Bank of Ireland shifted €600 million of soured loans off its balance sheet last year through the sale and bond market refinancing of portfolios of buy-to-let mortgages.

The bank is now planning to remove a portfolio of mainly problem owner-occupier loans this year, following the recent leads of Ulster Bank and Permanent TSB, in spite of rising political opposition to such moves. AIB is also lining up the sale of loans attached to primary dwellings as part of a final push by lenders to cut their levels of non-performing loans amid pressure from regulators.

It is understood that Bank of Ireland aims to carry out a bond market refinancing, or securitisation deal, on the transaction it is preparing.

Ms McDonagh rejected suggestions that the bank was seeking to advance a deal before a new government takes office and potentially sets out laws to restrict loan sales. A Sinn Féin Bill to stop banks selling loans without borrowers’ permission died as the last Dáil was dissolved.
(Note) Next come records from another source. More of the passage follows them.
Q: What does r2SCAN+rVV10 give for MnInSn2S5 (space group P21)?
A: The energy above the ground-state hull is 111 meV atom⁻¹, the cohesive energy E$_{c}$ is 3.78 eV/atom, the density ρ is 4.35 g cm⁻³ and the formation enthalpy with spin-orbit coupling is -0.617 eV/atom.

Q: What does DFT (r2SCAN) give for La2ScCu2 (space group P4/mbm)?
A: The La-5d N(E$_{F}$) per eV per La atom is 1.24, the La-4f N(E$_{F}$) per eV per La atom is 0.15, the Sc-3d N(E$_{F}$) per eV per Sc atom is 1.10 and the Cu-3d N(E$_{F}$) per eV per Cu atom is 0.070.

Task: estimate the r2SCAN+U+rVV10 result for Cl$_{6}$CsMoTl$_{2}$ (space group #14).
Answer: Mo-site V$_{zz}$ -0.79 ×10²¹ V/m², η$_{Q}$(Mo) 0.89, absolute value of the nuclear quadrupole coupling constant of molybdenum 0.420 MHz and highest nuclear quadrupole resonance frequency of molybdenum 0.113 MHz

Task: estimate the DFT (r2SCAN) result for O$_{6}$TeW (space group #148).
Answer: effective mass of electrons 0.63 m0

Bank of Ireland has delayed the broad rollout of a new mobile banking phone app to March

Bank of Ireland grew its loan book by a net €2.5 billion last year to €79.5 billion, marking the second consecutive year of expansion after a decade of contraction.
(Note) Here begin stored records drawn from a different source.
{"compound": "SrMo2O4(AsO4)2", "space_group": "P21/c", "method": "r2SCAN meta-GGA", "cell volume per atom [Å3/atom]": 14.0}
{"compound": "CuAlCr4S8", "space_group": "F-43m", "method": "r2SCAN meta-GGA", "cell volume per atom [Å3/atom]": 17.5}
{"compound": "orthorhombic BaYAgTe2S", "space_group": "Cmcm", "method": "r2SCAN+rVV10", "cell volume per atom [Å3/atom]": 29.0}
{"compound": "CaZn3(CO3)4", "space_group": "R32", "method": "r2SCAN meta-GGA", "cell volume per atom [Å3/atom]": 10.2}
{"compound": "monoclinic Bi2TeO6", "space_group": "P2_1/c", "method": "r2SCAN meta-GGA", "cell volume per atom [Å3/atom]": 16.2}
{"compound": "trigonal AgScTe2", "space_group": "P-3m1", "method": "r2SCAN+rVV10", "cell volume per atom [Å3/atom]": 26.0}
{"compound": "orthorhombic SiSeS", "space_group": "Ima2", "method": "r2SCAN+rVV10", "cell volume per atom [Å3/atom]": 26.4}
{"compound": "monoclinic CuGaTeSe", "space_group": "Cc", "method": "r2SCAN+rVV10", "cell volume per atom [Å3/atom]": 24.1}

While non-performing loans (NPLs) declined by €1.5 billion to €3.5 billion, the bank set aside €215 million to cover expected bad loan losses, as it took a charge against a “small number” of large loans. And its general provisioning for this returned to “normalised” levels. The bank had released €42 million of provisions in 2018.

Dividend increase

Davy analyst Diarmaid Sheridan said the bank’s 2019 loan impairment charge was 20 per cent higher than he expected, while its planned 9 per cent dividend increase to 17.5 cent per share was 2 cent below what he had pencilled into his forecasts.

The bank’s net interest margin declined to 2.14 per cent last year from 2.2 per cent in 2019. This was driven by the sale of its UK credit cards portfolio, which has high interest rates but requires large levels of capital reserves to be set against it – leading to weak profit returns.

Bank of Ireland has delayed the broad rollout of a new mobile banking phone app to March, having initially expected to launch this key project in its €1.15 billion IT overhaul last year.

Ms McDonagh said that while the rollout, currently confined to bank staff, has taken “a bit longer than expected”, the bank is “focused on getting it right”.

The CEO reaffirmed the bank’s commitment to maintaining the overall budget for its IT and wider restructuring programme at €1.4 billion.

Meanwhile, the bank has increased its capital reserves target to 13.5 per cent from 13 per cent to take into account rising regulatory demands that it have sufficient money set aside to cover potential shock losses in the future.